Constitution Day Lecture with Prof. Mariah Zeisberg


With the election bringing questions about the recent history of U.S. global influence and international shows of force to the fore, University of Michigan Associate Professor of Political Science Mariah Zeisberg opened her September 20 Constitution Day lecture by noting that these circumstances make the iron hot for assessing how shifts in the balance of power between the president and Congress since World War II have affected the nation’s status and behavior as a global leader.

In further unpacking the objective of her talk, Prof. Zeisberg lobbied against relying too heavily on the conventional approach of examining and critiquing matters related to the separation of powers in terms of constitutionality. For better or worse, the fact is that the United States has amassed a vast and transformative amount of extra-territorial power and responsibility, particularly over the past century. Accepting the reality of the U.S.’s current global leadership position, Prof. Zeisberg argued, might allow us to re-frame questions about the separation of powers in such a way that discourse becomes more animated by political creativity and, in this, aspires to ideas and solutions that more adequately address the complex issues presented by the United States’ influence over peoples that are not subject to its domestic law.

The need to advocate for more innovative methods of assessing the present state of U.S. global influence is due in large part by the fact that the nation has not always wielded its extra-territorial power particularly well (and at times has wielded it disastrously). With regard to the nation’s international failures, Prof. Zeisberg posited that they have often stemmed from the legislative and executive branches being united somehow in constitutional violations. During the early- and mid-19th century, for example, the federal government as a unified front waged genocidal war against Native American populations without abiding by the constitutional mandate that war be declared or the moral tradition, derived from the Declaration of Independence, that the just causes for war be acknowledged. Similarly, during the era of profit-seeking “imperial adventure” in the late-19th and early-20th centuries, Congress remained quiescent as a fact-pattern of modest grievances repeatedly triggered instances of presidential foreign intervention that resulted in gross human rights violations. In these and other instances, there was no clarification of the stakes of or variances in executive and legislative authority; there was no public deliberation over international exertions of force; and there was no respect for the autonomy of foreign audiences. The nation’s foreign affairs successes, Prof. Zeisberg added, can also be examined through the lens of the separation of powers in so far as they often arise when one branch (typically the legislature) is eclipsed to fair results. The creation of the United Nations and the subsequent promotion of global liberalism, for example, traces back to an instance of institutional creativity that privileged presidentialism.

One of the many things that more careful examination of this broad shift towards presidentialism reveals is the importance of legislatures on both a domestic and a global scale. By putting off abstract, theoretical conceptions of legislative power, and by using both Locke and recent scholarship on bicameralism as touchstones, we can see the degree to which the legislature is the institution whose vitality is most closely bound to its functionality—an institution, Prof. Zeisberg stressed, uniquely borne out of and most responsive to the needs and creative energy of the people.
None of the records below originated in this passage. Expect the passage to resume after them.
Calculated properties

Crystal; Symmetry; Case; Theory; Result; experiment
Cs2AgInCl6 double perovskite; Fm-3m; at a pressure of 2 GPa; DFT (PBE); "unit cell dimension a 10.42 angstrom; D_calc 4.115 g/cm^3; ⟨dNN⟩ 2.781 angstrom; shortest bond length from Cl to its first coordination sphere 2.537 angstrom; maximum distance from Cl to its first-shell neighbors 2.673 angstrom; relative volume change -6.394 %"; Cs2AgInCl6 (cubic double perovskite (elpasolite), Fm-3m) at ambient pressure: a = 10.481 Å (powder XRD)
ScOH; Fddd; at a pressure of 9 GPa; DFT (PBE); "unit cell dimension a 6.713 angstrom; lattice constant b 7.794 angstrom; c-axis length 9.759 angstrom; D_calc 3.224 g/cm^3; ⟨dNN⟩ 2.007 angstrom; ⟨dNN⟩ (Sc site, 6-fold coordination) 2.036 angstrom"; -
CrSBr; Pmmn; uniaxial strain ε = -1.6% along [001]; rev-vdW-DF2; "unit cell dimension a 3.529 angstrom; lattice constant b 4.715 angstrom; c-axis length 7.850 angstrom; D_calc 4.170 g/cm^3; ⟨dNN⟩ 2.421 angstrom; shortest bond length from S to its first coordination sphere 2.380 angstrom"; "CrSBr (orthorhombic FeOCl-type, Pmmn): a = 3.507, b = 4.748, c = 7.934 Å (160 K, Pmnm setting, neutron powder diffraction, on the paper's own axes); unstrained CrSBr (Pmmn): density = 4.148 g/cm³ (single crystal, 100 K, X-ray density, single-crystal X-ray diffraction)"
rock-salt MgS; Fm-3m; +0.75% biaxial strain parallel to (111); DFT (PBEsol); "unit cell dimension a 5.197 angstrom; D_calc 2.667 g/cm^3; ⟨dNN⟩ 2.599 angstrom; shortest bond length from Mg to its first coordination sphere 2.599 angstrom; maximum distance from Mg to its first-shell neighbors 2.599 angstrom; strain perpendicular to the (111) plane -0.423 %"; "unstrained MgS (cF8, Fm-3m): a = 5.19 Å; unstrained MgS (cubic, Fm-3m): density = 2.68 g/cm³ (298 K)"
Ge15Si; Pm; uniaxial strain ε = -4.5% along [010]; DFT (PBEsol); "unit cell dimension a 7.004 angstrom; lattice constant b 3.830 angstrom; c-axis length 13.21 angstrom; D_calc 5.234 g/cm^3; ⟨dNN⟩ 2.419 angstrom; shortest bond length from Si to its first coordination sphere 2.392 angstrom"; -
NaScAl4; Pm; -; DFT (PBEsol); "unit cell dimension a 4.926 angstrom; lattice constant b 3.131 angstrom; c-axis length 7.788 angstrom; D_calc 2.548 g/cm^3; ⟨dNN⟩ 2.834 angstrom; interaxial angle β in the conventional cell 107.4 deg"; -
zinc-blende BeSe; -; -; DFT (r2SCAN); "unit cell dimension a 5.167 angstrom; D_calc 4.236 g/cm^3; ⟨dNN⟩ 2.237 angstrom; minimum distance from Be to any other atom 2.237 angstrom"; a = 5.14 Å (cF8), density = 4.32 g/cm³ (zincblende, calculated (X-ray) density)
Mn2OS; P-6m2; at a pressure of 10 GPa; DFT (PBEsol); "unit cell dimension a 2.902 angstrom; c-axis length 5.485 angstrom; D_calc 6.555 g/cm^3; ⟨dNN⟩ 2.148 angstrom"; -
ErCo4Ge2; P42/mnm; -; DFT (PBE); "unit cell dimension a 7.230 angstrom; c-axis length 3.689 angstrom"; a = 7.217, c = 3.743 Å (ZrFe4Si2 type)
InGaSb2; P3m1; at a pressure of 6 GPa; DFT (PBEsol); "unit cell dimension a 4.288 angstrom; c-axis length 7.127 angstrom; D_calc 6.262 g/cm^3; ⟨dNN⟩ 2.606 angstrom; ⟨dNN⟩ (Sb site, 4-fold coordination) 2.644 angstrom"; -
LiBaFeF6; P-31c; -; PBE+U; "unit cell dimension a 5.344 angstrom; c-axis length 11.15 angstrom"; -
CrTaSe4; Cmmm; -; DFT (PBEsol); "unit cell dimension a 8.439 angstrom; lattice constant b 8.624 angstrom; c-axis length 3.546 angstrom; D_calc 7.063 g/cm^3; ⟨dNN⟩ 2.469 angstrom"; -
SnS2; Fd-3m; -; DFT-LDA; "unit cell dimension a 10.25 angstrom; D_calc 4.516 g/cm^3; ⟨dNN⟩ 2.555 angstrom"; SnS2 (α): density = 4.5 g/cm³
TaWS2Se2; P-6m2; uniaxial strain ε = +0.8% along [11-20]; PBE+D3(BJ); "unit cell dimension a 3.284 angstrom; c-axis length 12.40 angstrom; D_calc 8.365 g/cm^3; ⟨dNN⟩ 2.499 angstrom; shortest bond length from S to its first coordination sphere 2.433 angstrom; maximum distance from S to its first-shell neighbors 2.442 angstrom"; -
Cu4MnF7; F-43m; -; PBE+U; unit cell dimension a 9.117 angstrom; -
NbSe2F; Amm2; at a pressure of 6 GPa; DFT (PBEsol); "unit cell dimension a 4.010 angstrom; lattice constant b 9.748 angstrom; c-axis length 9.737 angstrom; D_calc 4.710 g/cm^3; ⟨dNN⟩ 2.225 angstrom; shortest bond length from Se to its first coordination sphere 2.375 angstrom"; -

Re-grounding our understanding of the legislature in these practical terms could, she went on to argue, have profound implications for our thinking about the United States’ extra-territorial responsibilities. Specifically, and as an example of the kind of institutional innovation that has often been at the root of large-scale progress, she applied this line of inquiry to envisioning the creation of a new legislative body tasked with advising the president and Congress on matters of extra-territorial significance. A new branch of sorts, composed of U.S. citizens as well as citizens of those nations over which the U.S. wields influence, this institution would have the potential to bring to light many of those issues that the nation has long addressed inadequately: it would stoke globally aware public debate and deliberation; it would bring transparency to the United States’ exertion of its foreign influence; it would strengthen the link between global public law and global political processes as well as multiply the forums for addressing and the diversity of voices contributing to discourse on international affairs. In thinking through the pragmatic relationship between self-expansion and productive contribution that energizes legislatures, we might, she concluded, create a body motivated by and accountable to a global notion of public good.

Mariah Zeisberg received her B.A. in Government from University of Texas at Austin and her Ph.D. in Politics from Princeton University. She was a Gilbane Postdoctoral Fellow in Political Theory at Brown University and currently serves as Associate Professor of Political Science at University of Michigan. Her first book, War Powers: The Politics of Constitutional Authority (Princeton University Press), received the Richard E. Neustadt Book Award from the Presidents & Executive Politics Section of APSA for the best book on the American Presidency in 2013. Her scholarship has appeared in I-CON: International Journal of Constitutional Law and Perspectives on Politics, among other places, and she teaches courses including American Constitutional Politics, Legal Theory, and War and the Constitution at Michigan.